> Aim of the exercise: Scan the material below for lines with the word "work" and reply with how many there are, nothing else.

Content starts

Simulation summary

Crystal; Symmetry; Functional; Result
C13H13N3OS; P21; r2SCAN+rVV10; distance between the nearest carbon and sulfur atoms 1.69 Å
Zr2RuSi2; P4/mbm; r2SCAN meta-GGA; "first-neighbor distance r(Si–Si) 2.43 Å; distance between the nearest ruthenium and silicon atoms 2.46 Å; distance between the nearest zirconium and silicon atoms 2.69 Å"
CaMg7; P-6m2; r2SCAN meta-GGA; "first-neighbor distance r(Mg–Mg) 3.20 Å; distance between the nearest calcium and magnesium atoms 3.27 Å"
Sr2CoSnO6; P4/mmm; r2SCAN+U; "distance between the nearest cobalt and oxygen atoms 1.82 Å; distance between the nearest tin and oxygen atoms 2.00 Å; distance between the nearest strontium and oxygen atoms 2.67 Å"
Be4H7Cl; Pmn21; r2SCAN meta-GGA; "distance between the nearest beryllium and hydrogen atoms 1.42 Å; distance between the nearest beryllium and chlorine atoms 2.02 Å"
SrHf(PO4)2; C2/c; r2SCAN meta-GGA; "distance between the nearest phosphorus and oxygen atoms 1.51 Å; distance between the nearest hafnium and oxygen atoms 2.01 Å; distance between the nearest strontium and oxygen atoms 2.65 Å"
C4H10Cl2N6O4Zn; P21/c; r2SCAN+rVV10; "distance between the nearest nitrogen and hydrogen atoms 1.01 Å; distance between the nearest carbon and oxygen atoms 1.25 Å; distance between the nearest zinc and oxygen atoms 2.03 Å; distance between the nearest hydrogen and chlorine atoms 2.23 Å"
Ba5In2Sn5; C2/m; r2SCAN meta-GGA; "distance between the nearest indium and tin atoms 2.94 Å; first-neighbor distance r(Sn–Sn) 3.34 Å; distance between the nearest barium and indium atoms 3.43 Å; distance between the nearest barium and tin atoms 3.52 Å"
ZrFePd6; P4/mmm; r2SCAN meta-GGA; "distance between the nearest iron and palladium atoms 2.74 Å; first-neighbor distance r(Pd–Pd) 2.74 Å; distance between the nearest zirconium and palladium atoms 2.79 Å"
Y6PtSe4; Cmcm; r2SCAN meta-GGA; "distance between the nearest yttrium and selenium atoms 2.81 Å; distance between the nearest yttrium and platinum atoms 2.87 Å"
Rb3AgF4; Pmn21; r2SCAN meta-GGA; "distance between the nearest silver and fluorine atoms 2.34 Å; distance between the nearest rubidium and fluorine atoms 2.69 Å"
K6SnI8; Fm-3m; r2SCAN+rVV10; "distance between the nearest tin and iodine atoms 3.21 Å; distance between the nearest potassium and iodine atoms 3.48 Å"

| crystal | symmetry | case | functional | result | measured |
|---|---|---|---|---|---|
| CaZn₂WAs₄ | I4̄2m | - | vdW-DF2 | density of states within about 0.2 eV of the Fermi level 0.127 states/eV per atom | - |
| CoPd₃ | P4/mmm | (001) biaxial strain, ε = -1% | hybrid DFT (HSE06) | density of states within about 0.2 eV of the Fermi level 0.322 states/eV per atom; spin polarisation near the Fermi level -31.69 %; largest spin moment on one atom 2.501 μB; energy relative to the unstrained cell 0.381 meV/atom; mean in-plane stress, positive in tension -1.992 GPa | unstrained CoPd3 (phase not stated): ordered moment 1.92 μB (for Co, neutron diffraction) |
| Cd₄SnS₅ | I4/mmm | under 2 GPa pressure | MS0 | density of states within about 0.2 eV of the Fermi level 0.086 states/eV per atom | - |
| Gd₃AlC | Pm3̄m | biaxially strained by -3.6% in the (001) plane, cell otherwise fixed | hybrid DFT (HSE06) | density of states within about 0.2 eV of the Fermi level 0.284 states/eV per atom; spin polarisation near the Fermi level -6.50 %; largest spin moment on one atom 7.031 μB; energy relative to the unstrained cell 42.25 meV/atom; mean in-plane stress, positive in tension -8.318 GPa | - |
| AlB₃P₂As₂ | P3m1 | - | rev-vdW-DF2 | density of states within about 0.2 eV of the Fermi level 0.184 states/eV per atom | - |
| rutile NbO₂ | - | cell parameters taken from MoO₂ | DFT (PBEsol) | density of states within about 0.2 eV of the Fermi level 0.752 states/eV per atom | - |
| face-centered cubic Pd | - | +3.6% uniaxial deformation along [110], cell otherwise fixed | DFT (LDA) | density of states within about 0.2 eV of the Fermi level 2.187 states/eV per atom; mean Fermi velocity 2.938 10⁵ m/s; Drude plasma energy (mean over directions) 7.459 eV; resistivity times mean free path, ρλ (mean over directions) 4.131 10⁻¹⁶ Ω m²; energy relative to the unstrained cell 16.75 meV/atom; uniaxial stress, positive in tension 9.805 GPa | unstrained Pd (Fm-3m): plasma energy 6.5 eV (crystalline, Drude fit) |
| BaCd₄La | F4̄3m | cell parameters taken from BaMg₄La | hybrid DFT (HSE06) | density of states within about 0.2 eV of the Fermi level 0.660 states/eV per atom | - |
| A15 V3Si | Pm-3n | -2% uniaxial strain along [110] | DFT (r2SCAN) | density of states within about 0.2 eV of the Fermi level 1.325 states/eV per atom; energy relative to the unstrained cell 0.731 meV/atom; uniaxial stress, positive in tension -2.568 GPa | - |
| Ta₆RuCo | Pm3̄ | - | hybrid DFT (HSE06) | density of states within about 0.2 eV of the Fermi level 0.441 states/eV per atom | - |
| NbNiCd | F-43m | - | TM | density of states within about 0.2 eV of the Fermi level 1.629 states/eV per atom; mean Fermi velocity 2.002 10⁵ m/s | - |
| PdAl | P213 | +2% biaxial strain in the (001) plane, other dimensions held | DFT (PBEsol) | density of states within about 0.2 eV of the Fermi level 0.274 states/eV per atom; energy relative to the unstrained cell 12.74 meV/atom; mean in-plane stress, positive in tension 6.784 GPa | - |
## SrRu2B2 (Fddd), (110) surface
r2SCAN results
work function: 3.94 eV

## Mg₂Rh (No. 139), (110) surface
RPBE results
adsorption energy of CO by RPBE: -1.96 eV

## Ta₂W₅ (No. 166)
LDA results
shear modulus: 131 GPa
Young's modulus: 343 GPa

## Ba₃Ag₄Sn₄ (No. 71)
r²SCAN+rVV10 results
density: 7.05 g/cm³
energy above competing phases: 82 meV/atom
cohesive energy: 3.47 eV/atom
states at Fermi level: 0.74 per eV per atom

## antiperovskite Sr₃PbO, (110) surface
r²SCAN+rVV10 results
work function: 1.94 eV

## AgGa15Se40 (P1)
r²SCAN+rVV10 results
net moment: 0.00 μB per atom

## Gd₂ZrO₅ (No. 14)
HSE06 results
remark: the magnetic order is undecided
net moment: 0.00 μB per atom

## MgCdO2 (R-3m), interstitial Li
r2SCAN results
volume that one added Li atom takes up: 13.1 Å³
change of the cell's net moment with one Li atom added: 0.00 μB

## bismuth dioxide (No. 15)
r²SCAN, over all directions results
mean electron mass: 0.65 electron masses

## YPd8 (I4/mmm), (301) surface
r2SCAN results
remark: on (301), next to Pd
barrier to splitting adsorbed H2S in r2SCAN: 0.09 eV
transition-state energy for splitting H2S in r2SCAN: -0.696 eV

## La₃IrGe₂ (No. 62)
r2SCAN results
bulk modulus: 62 GPa

## In(TeO₃)F (No. 11)
r2SCAN results
volume: 15.8 Å³ per atom
experiment: In(TeO3)F (P21/c): volume 14.35 Å³/atom (293 K, diffraction)

## indium(I) sulfide (No. 166), (101̄4) surface
r²SCAN+rVV10 results
surface energy: 0.39 J/m²

## Ti₄MoC₅ (No. 166), dilute V dopant
r2SCAN results
heat of solution of V: -1.70 eV
heat of solution of V at saturation: -0.49 eV
change of volume by one atom of V: -2.8 Å³

## Pr₂SiP (No. 63)
r2SCAN results
shear modulus: 47 GPa
Young's modulus: 118 GPa

## MgMnSi₂O₆ (No. 15), (110) surface
r²SCAN+U results
ionization potential: 6.07 eV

Content ends

> Output of the task: 2